The Kyoto Accord is a treaty that ensures that state parties have to reduce their greenhouse gas emissions with currently 192 parties committed to this treaty. This topic is controversial because many different countries are fighting against each other because not every country believes it exists, or they simply do not care. The main goal of the United Nations Framework Convention on Climate Change is the “stabilization of greenhouse gas concentrations in the atmosphere at a level that would stop dangerous anthropogenic interference with the climate system.” (2005).With the Kyoto Accord still carried out to this day, the world is hoping to see more progress with the reduction of greenhouse gas emissions. This has affected Canada because they took part in a worldwide commitment, but in 2011 Canada pulled out of the accord. “Kyoto for Canada is in the past.

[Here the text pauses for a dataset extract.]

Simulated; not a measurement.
{"series": "A radical breaks one of a surface atom's bonds (the etchant: Cl; the surface: Si(100)-(2×1), with one H on each dimer atom; the site: 1; the atom's end groups at first: Cl; the atom that the radical attacks: the reacting one; the kind of bond: one to the solid; the earlier steps' gas: HCl)", "what_changes": "the number of earlier steps on that atom, and where an atom has unlike bonds the one that breaks", "about": "These values are gathered from the members' own records, and the series may have further members that aren't given here. A pair of members is compared in the methods that have both. The methods disagree on it if two put it in opposite orders, each by more than any stated margin, and it's otherwise too close to tell if one is within that margin. Signs are counted likewise. A percentage is null where the mean size is within the margin. Agreement between methods doesn't show that they're right.", "quantities": [{"quantity": "the reaction energy, in eV", "methods_and_checks": [{"for": ["0, (*Si)₂(*SiH)SiCl, bond to *SiH (a dimer bond)", "2, (*Si)SiCl₃, bond to *Si (a back bond)"], "about": "Plane-wave PAW DFT on slabs in the DFT code, with no zero-point terms. A learned potential proposed the structures, r²SCAN+rVV10 converged them, and any other method is a single point on those. For five abstractions of H from silanes and germane by H or Br atoms in the gas, whose measured activation energies are 0.03 to 0.22 eV, r²SCAN+rVV10 and HSE06-D3(BJ) gave no barrier, and CCSD(T) on r²SCAN+rVV10's paths was 67% too low, so all missed our mark. The highest step of one atom's removal didn't predict the measured activation energies of eight whole etches of Si and SiO₂, and missed our mark. Four of those, all by halogens or their atoms, had a stage for which no path to a stable product was found, and the other four were off by 1.0 eV on average (about 80%). RPBE has no dispersion term, so can put a state that dispersion binds, as it does a large adsorbed molecule, far too high. The methods' agreement is therefore also counted without it."}, {"for": ["1, (*Si)₂SiCl₂, bond to *Si (a back bond)"], "about": "Plane-wave PAW DFT on slabs in the DFT code, with no zero-point terms. A learned potential proposed the structures, r²SCAN+rVV10 converged them, and any other method is a single point on those. For five abstractions of H from silanes and germane by H or Br atoms in the gas, whose measured activation energies are 0.03 to 0.22 eV, r²SCAN+rVV10 and HSE06-D3(BJ) gave no barrier, and CCSD(T) on r²SCAN+rVV10's paths was 67% too low, so all missed our mark. The highest step of one atom's removal didn't predict the measured activation energies of eight whole etches of Si and SiO₂, and missed our mark. Four of those, all by halogens or their atoms, had a stage for which no path to a stable product was found, and the other four were off by 1.0 eV on average (about 80%). RPBE has no dispersion term, so can put a state that dispersion binds, as it does a large adsorbed molecule, far too high. The methods' agreement is therefore also counted without it. A value “on a cluster” is a hybrid's on the slab, corrected to the named method on a cluster that is cut from it, and so isn't independent of that hybrid's."}], "members": [{"member": "0, (*Si)₂(*SiH)SiCl, bond to *SiH (a dimer bond)", "note": "Its own record lists a doubt. One of its states has partly filled levels, and so no true spin state. It's to the lowest product found. The first search's product gives -1.63 eV in r²SCAN+rVV10.", "r²SCAN+rVV10": -1.9, "HSE06-D3(BJ)": -1.88, "rev-vdW-DF2": -1.85, "RPBE": -1.23}, {"member": "1, (*Si)₂SiCl₂, bond to *Si (a back bond)", "note": "Its own record lists a doubt. A search for the etchant's first reaction there has a record of its own.", "r²SCAN+rVV10": -1.96, "CCSD(T) on a cluster": -1.74, "HSE06-D3(BJ)": -1.87, "rev-vdW-DF2": -1.91, "RPBE": -1.59, "ωB97M-V on a cluster": -1.89}, {"member": "2, (*Si)SiCl₃, bond to *Si (a back bond)", "note": "Its own record lists a doubt. One of its states has partly filled levels, and so no true spin state. The radical is already bound at the path's start, so the values leave out any barrier to its arrival. Earlier steps left its group in a pit, and the value includes the relief of any strain there.", "r²SCAN+rVV10": -2.29, "HSE06-D3(BJ)": -1.94, "rev-vdW-DF2": -2.17, "RPBE": -3.11}], "agreement": {"margin": 0.03, "all methods but RPBE and CCSD(T) on a cluster and ωB97M-V on a cluster": {"on_each_member's_sign": {"agree": 3, "disagree": 0}, "on_each_pair's_order": {"agree": 2, "disagree": 0, "too_close_to_tell": 1}}, "all methods": {"on_each_member's_sign": {"agree": 3, "disagree": 0}, "on_each_pair's_order": {"agree": 2, "disagree": 0, "too_close_to_tell": 1}}, "HSE06-D3(BJ) against r²SCAN+rVV10": {"on_each_member's_sign": {"agree": 3, "disagree": 0}, "on_each_pair's_order": {"agree": 2, "disagree": 0, "too_close_to_tell": 1}, "mean_difference": 0.153, "mean_absolute_difference_as_percent_of_the_mean_size": 7.5, "mean_absolute_difference_in_changes_between_members_as_percent_of_their_mean_size": 84.6}, "rev-vdW-DF2 against r²SCAN+rVV10": {"on_each_member's_sign": {"agree": 3, "disagree": 0}, "on_each_pair's_order": {"agree": 3, "disagree": 0}, "mean_difference": 0.0733, "mean_absolute_difference_as_percent_of_the_mean_size": 3.6, "mean_absolute_difference_in_changes_between_members_as_percent_of_their_mean_size": 17.9}, "RPBE against r²SCAN+rVV10": {"on_each_member's_sign": {"agree": 3, "disagree": 0}, "on_each_pair's_order": {"agree": 3, "disagree": 0}, "mean_difference": 0.0733, "mean_absolute_difference_as_percent_of_the_mean_size": 30.2, "mean_absolute_difference_in_changes_between_members_as_percent_of_their_mean_size": 382.1}}}]}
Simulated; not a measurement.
{"formula": "Ni3Sn4", "space_group": "C2/m", "property": "relaxed structure and ground state", "method": {"name": "r²SCAN0", "program": "dft", "in_general": "The crystal is relaxed with density functional theory in a plane-wave PAW code, using r²SCAN0, a hybrid of r²SCAN with a quarter of exact exchange, with spin. DFT starts from a learned potential's guess (PET-MAD or PET-OMat) where that lies near the starting structure, and from the starting structure too where the guess goes far. A few collinear magnetic orders are tried wherever a moment survives, and the relaxation keeps the starting symmetry unless such an order lowers it. All this is at 0 K, for perfectly ordered crystals, without zero-point energy, spin–orbit coupling, a Hubbard U or long-range dispersion forces. Here r²SCAN relaxes each crystal first and searches its magnetic orders. r²SCAN0 then relaxes it again on a coarser k-mesh, and its energy is corrected to the usual mesh by the change that r²SCAN shows between the two. In HSE06, where we tested it, that leaves an error of about 2 meV per atom in an insulator, and up to 20 in a metal. Where both functionals give a crystal no moments and a gap of over 0.15 eV, and r²SCAN shows that the coarser mesh displaces its structure, that is corrected in the same way.", "caveats": ["Elemental Ni's magnetic order and energy are in doubt, since its d orbitals have several states. In our tests in HSE06, a ferromagnet of lower symmetry lay 0.05 eV per atom below the cubic one that was compared."]}, "notes": ["r²SCAN0 began from r²SCAN's result, and ran on a coarser k-mesh. Its energy is corrected to the usual mesh by the change that r²SCAN shows between the two, which in a metal leaves it uncertain by 5 to 20 meV per atom.", "Elemental Ni's magnetic order and energy are in doubt, since its d orbitals have several states. In our tests in HSE06, a ferromagnet of lower symmetry lay 0.05 eV per atom below the cubic one that was compared."], "structure": {"cell": {"a": 12.086, "b": 3.985, "c": 5.185, "beta": 105.09}, "sites": [["Ni", "2a", 0, 0, 0], ["Ni", "4i", 0.2154, 0, 0.3352], ["Sn", "4i", 0.172, 0, 0.8118], ["Sn", "4i", 0.4264, 0, 0.6853]], "relaxed_in": "r²SCAN0", "starting_structure": "a measured one from the Crystallography Open Database", "before_relaxation": {"space_group": "C2/m", "cell": {"a": 12.214, "b": 4.06, "c": 5.219, "beta": 105}, "sites": [["Ni", "2a", 0, 0, 0], ["Ni", "4i", 0.2147, 0, 0.3369], ["Sn", "4i", 0.1718, 0, 0.8123], ["Sn", "4i", 0.4286, 0, 0.6864]]}}, "values": {"volume_Å3_per_atom": 17.22, "density_g_per_cm3": 8.97, "formation_energy_eV_per_atom": -0.138, "band_gap_eV": 0.0, "magnetic_order": "none"}, "measured": ["Measured at an unlisted temperature: a = 12.214 Å, b = 4.060 Å, c = 5.219 Å and β = 105.00° (Jeitschko and Jaberg, Acta Crystallographica B 38, 598, 1982; COD 2106093). The relaxed volume is 3.5% smaller. In the measured cell, the relaxed fractional coordinates put every atom within 0.03 Å of its measured place."], "notes_on_the_results": {"notes": ["Relaxed Ni₃Sn₄: space group C2/m, 7 atoms in the primitive cell, 17.22 Å³ per atom, 8.97 g/cm³", "Neighbours: Ni1 has 6 Sn (2 at 2.52 and 4 at 2.58 Å) and 2 Ni at 2.73 Å. Ni2 has 7 Sn at 2.61 to 2.72 Å and 3 Ni (2 at 2.62 and 1 at 2.73 Å). Sn1 has 5 Ni (1 at 2.52, 3 at 2.63 and 1 at 2.66 Å) and 5 Sn (2 at 3.07, 2 at 3.23 and 1 at 3.31 Å). Sn2 has 5 Ni (2 at 2.58, 2 at 2.61 and 1 at 2.72 Å) and 5 Sn at 2.94 to 3.31 Å.", "Formation energy: −0.138 eV per atom, from fcc Ni (space group Fm-3m, antiferromagnetic in the lowest state that our search found in r²SCAN0, unlike the real metal) and grey Sn (space group Fd-3m).", "Magnetism: no moments. No lower state with moments came from a search in r²SCAN, or from a start with high spins in r²SCAN0.", "r²SCAN had relaxed the crystal to 17.74 Å³ per atom.", "Band gap (r²SCAN0): none, so it is a metal."]}, "run_times": {"this_calculation": ["r²SCAN single point, 5 runs (7 atoms): from 6 s (100 k-points) to 36 s (280 k-points, spin-polarised, light settings) on 4 vCPUs (Intel Xeon), summing to 2.0 min.", "r²SCAN single point, 2 runs (7 atoms): 6 s (768 k-points) and 6 s (800 k-points) on 16 vCPUs (AMD EPYC).", "r²SCAN relaxation (7 atoms, 315 k-points, 5 steps): 7 s on 16 vCPUs (AMD EPYC).", "r²SCAN0 single point, 3 runs (7 atoms, 100 k-points): from 52 s to 2.9 min (spin-polarised) on 16 vCPUs (AMD EPYC), summing to 6.3 min.", "r²SCAN0 relaxation (7 atoms, 100 k-points, 5 steps): 4.2 min on 16 vCPUs (Intel Xeon).", "Together these used 3.0 vCPU-hours."]}}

As such, we are invoking our legal right to formally withdraw,” stated by the environment minister, Peter Kent. (2011). He also expressed that this withdrawal will save $14 billion in penalties. Based on the economic situation, Canada was essentially forced to withdraw. This topic is a social event as it requires the world to come together to protect our planet, and there are many people involved. Including many celebrities, such as Leonardo DiCaprio and Pharrell Williams. This topic is very important to Canadian history because it reflects all Canadians. The way this topic is portrayed to society is a major thing, and society and the government need to really focus on the best thing to do, which is reduce greenhouse gas emissions.

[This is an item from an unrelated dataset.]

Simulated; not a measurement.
{"formula": "UNpGa", "space_group": "P-1", "property": "electric field gradients and quadrupole couplings", "method": {"name": "r²SCAN", "program": "dft", "known_error": "In our tests on 74 crystals, none a known magnet or with a U, 83 quadrupole couplings lay typically 10% from the measured ones, but small ones can be far off, and in four salts with nearly degenerate d orbitals Fe's Mössbauer splittings were mostly 1.6 to 3 times too large."}, "notes": ["The gradients are for atoms at rest. Vzz is the tensor's principal value of largest size. A coupling is the size of eQVzz/h, for the isotope's tabulated quadrupole moment Q (Stone, IAEA, INDC(NDS)-0833, 2021).", "Spin–orbit coupling is left out, which can move the gradients at and beside U and Np. In our tests it moved some heavy elements' by next to nothing, and Bi's in Bi₂Se₃ by over half.", "The gradients are those of the magnetic state, whose order, uneven filling of the orbitals or slight distortion can give a site a gradient or an asymmetry that the structure's symmetry forbids. Where it makes a site's atoms differ, the largest is given. An NQR line leaves out the hyperfine field of that order, which would split it.", "The remaining notes are on the crystal's structure and ground state.", "A partly filled 5f shell has several states in r²SCAN, and a calculation can end in one that is up to 0.1 eV per atom above the lowest, with another gap and another ranking of the magnetic orders. In our tests, r²SCAN's volumes for metals with moments on uranium, plutonium or americium ran from 6% too small to 15% too large. An order of the 5f electrons can distort a crystal far more here than it really does: in our tests it strained a cubic one by 3.5%.", "The ground state's moments on neptunium are the spins alone, without the orbital moments that spin–orbit coupling brings. The real moments on neptunium, and their order, may be quite different, and in many such metals they vanish.", "DFT can miss strong correlation in the 5f bands of uranium and neptunium, so the real states at the Fermi level may be quite different.", "r²SCAN can give a metal moments that are too large, or that the real one lacks, and can choose the wrong order."], "structure": {"cell": {"a": 3.708, "b": 4.875, "c": 6.851, "alpha": 86.72, "beta": 74.41, "gamma": 88.99}, "sites": [["U", "2i", 0.1046, 0.2253, 0.2957], ["Np", "2i", 0.2676, 0.7529, 0.963], ["Ga", "2i", 0.4149, 0.2763, 0.6689]], "relaxed_in": "r²SCAN", "starting_structure": "a guess, made by putting other elements into another crystal's structure, and relaxing or resizing it with learned potentials"}, "values": {"sites": {"U": {"Vzz_1e21_V_per_m2": null}, "Np": {"Vzz_1e21_V_per_m2": null}, "Ga": {"Vzz_1e21_V_per_m2": 2.39, "asymmetry": 0.23, "Vzz_axis": "towards a neighbouring Np", "isotope": "69Ga", "quadrupole_coupling_size_MHz": 9.87, "highest_NQR_line_MHz": 4.98}}}, "ground_state": {"method": "r²SCAN", "program": "dft", "energy_above_hull_meV_per_atom": 89, "magnetic_order": "antiferromagnetic"}, "notes_on_the_results": {"notes": ["In 10²¹ V/m², Vzz comes out as −28.3 (asymmetry 0.61) at U and +17.4 (asymmetry 0.66) at Np. That isn't given as a value, since the f shell may be partly filled, and this calculation can't be relied on for which of its orbitals are filled.", "By Löwdin's projections, Ga's p orbital along the axis of Vzz holds 0.60 electrons, and the two across it 0.66 each on average. These counts move charge from anions to cations, so they compare only between sites with like neighbours, and to about 0.03 electron. In our tests an imbalance of under 0.2 electron followed the gradient poorly.", "The remaining notes are on the crystal's structure and ground state.", "The crystal's relaxation began in space group Cmcm with 6 atoms in the primitive cell, and didn't keep that symmetry."]}, "run_times": {"this_property": ["r²SCAN single point with electric field gradients, 2 runs (12 atoms, spin-polarised): 3.2 min (384 k-points) and 20 min (864 k-points) on 32 vCPUs.", "r²SCAN single point (12 atoms, 480 k-points, spin-polarised): 8.9 min on 16 vCPUs (Intel Xeon).", "Together these used 15 vCPU-hours."]}}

This does not even just affect Canada, it affects the world. Focusing on something as significant as this really shows how much people actually care about their planet. As Leonardo DiCaprio stated, “You are the last best hope of Earth. We ask you to protect it or we, and all living things we cherish, are history.” (Before the Flood, 2016).

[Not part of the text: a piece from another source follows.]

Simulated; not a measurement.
{"formula": "RbAuI3", "space_group": "C2/m", "property": "relaxed structure and ground state", "method": {"name": "PBEsol", "program": "VASP 6.6.1", "in_general": "The crystal is relaxed with density functional theory in VASP, a plane-wave PAW code, using PBEsol, a GGA functional, with spin. DFT starts from a learned potential's guess (PET-MAD or PET-OMat) where that lies near the starting structure, and from the starting structure too where the guess goes far. A few collinear magnetic orders are tried wherever a moment survives, and the relaxation keeps the starting symmetry unless such an order lowers it. All this is at 0 K, for perfectly ordered crystals, without zero-point energy, spin–orbit coupling, a Hubbard U or long-range dispersion forces. VASP gives the energies, forces and stresses, and our own optimiser moves the atoms and the cell, with the stress corrected for the finite cutoff.", "caveats": ["Spin–orbit coupling, which is left out, may narrow or close this gap. In our tests on 207 iodides, pooled over methods from PBE and r²SCAN to hybrids and G₀W₀, it took 0.2 eV off the gap in the median, and up to 0.5."]}, "structure": {"cell": {"a": 13.34, "b": 7.897, "c": 8.437, "beta": 118.45}, "sites": [["Rb", "4i", 0.2244, 0, 0.7176], ["Au", "2a", 0, 0, 0], ["Au", "2d", 0, 0.5, 0.5], ["I", "4i", 0.2217, 0, 0.1532], ["I", "8j", 0.0322, 0.2618, 0.3036]], "relaxed_in": "PBEsol", "starting_structure": "a measured one from the Crystallography Open Database", "before_relaxation": {"space_group": "C2/m", "cell": {"a": 13.594, "b": 7.932, "c": 8.725, "beta": 119.74}, "sites": [["Rb", "4i", 0.2328, 0, 0.7357], ["Au", "2a", 0, 0, 0], ["Au", "2d", 0, 0.5, 0.5], ["I", "4i", 0.2172, 0, 0.1493], ["I", "8j", 0.0357, 0.2656, 0.3177]]}}, "values": {"volume_Å3_per_atom": 39.07, "density_g_per_cm3": 5.64, "formation_energy_eV_per_atom": -0.655, "band_gap_eV": 0.45, "least_direct_gap_eV": 0.53, "magnetic_order": "none"}, "measured": ["Measured at 295 K: a = 13.594 Å, b = 7.932 Å, c = 8.725 Å and β = 119.74° (Matsushita et al., Acta Crystallographica E, 2005; COD 2206809). The relaxed volume is 4.3% smaller. In the measured cell, the relaxed fractional coordinates put every atom within 0.15 Å of its measured place."], "notes_on_the_results": {"notes": ["Relaxed RbAuI₃: space group C2/m, 10 atoms in the primitive cell, 39.07 Å³ per atom, 5.64 g/cm³", "Neighbours: Rb has 9 I at 3.69 to 4.07 Å [1 more I at 4.75 Å]. Au1 has 6 I (2 at 2.60 and 4 at 3.16 Å, the nearest two 180° apart). Au2 has 6 I (4 at 2.67 and 2 at 3.46 Å) [AuI₄ square]. I1 has 2 Au at 2.60 and 3.46 Å and 3 Rb (1 at 3.69 and 2 at 4.07 Å). I2 has 2 Au at 2.67 and 3.16 Å (164° apart) and 3 Rb (1 at 3.81, 1 at 3.83 and 1 at 3.93 Å).", "Formation energy: −0.655 eV per atom, from bcc Rb (space group Im-3m), fcc Au (space group Fm-3m) and solid I₂ (space group Cmce).", "Magnetism: no moments survive from a start with parallel spins.", "Band gap (PBEsol): 0.45 eV, indirect, from a point near k = (0.62, 0, −0.45) to a point near k = (0, 0.51, 0). The least direct gap is 0.53 eV, at a point near k = (0.03, 0.48, 0). Spin–orbit coupling, which is left out, may narrow or close this gap. In our tests on 207 iodides, pooled over methods from PBE and r²SCAN to hybrids and G₀W₀, it took 0.2 eV off the gap in the median, and up to 0.5. Here k is in the reciprocal axes of the conventional cell."]}, "run_times": {"this_calculation": ["VASP, PBEsol single point, 2 runs (10 atoms): 46 s (16 k-points, spin-polarised, light settings) and 92 s (4×4×4 k-mesh) on 16 vCPUs.", "The learned potential PET-OMat, finite-difference Hessian to precondition DFT's relaxation, 2 runs (10 atoms): 10 s each on 4 vCPUs (AMD EPYC).", "VASP, PBEsol relaxation, 2 runs (10 atoms): 4.3 min (60 k-points, 3 steps) and 4.5 min (24 k-points, 6 steps) on 16 vCPUs (AMD EPYC).", "VASP, PBEsol single point with band energies (10 atoms, 60 k-points, bands at 233 k-points): 8.8 min on 16 vCPUs (AMD EPYC).", "Together these used 5.3 vCPU-hours."]}}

In conclusion, the smallest of events within our country have allowed and pushed forward positive movements and cemented our reputation as Canadians and what we stand for and represent as a whole. Through progressive steps in women’s rights in the persons case of 1929, that allowed for continuous discussions about women’s involvement and positions in society by allowing women a chance to represent themselves in senate. Following to Camp X in 1941, were Canada used its land as a pivotal holding ground for secret training to eliminate the Hitler/Nazi. Finally to the Kyoto Accord, which united nations together for a common goal of sustaining a livable planet in the future as it relies on human intervention to push back the effects its creating on the environment. As we move forward creating our own history, it is crucial that we reflect back on the events in our country that have allowed us to walk free surrounded by beauty, diversity and hope. In regards to what Leonardo DiCaprio said, all the living things that are cherished will be in history. If everything that is cherished and needed becomes history, there will be no future, or no way to create more history. All will be nothing.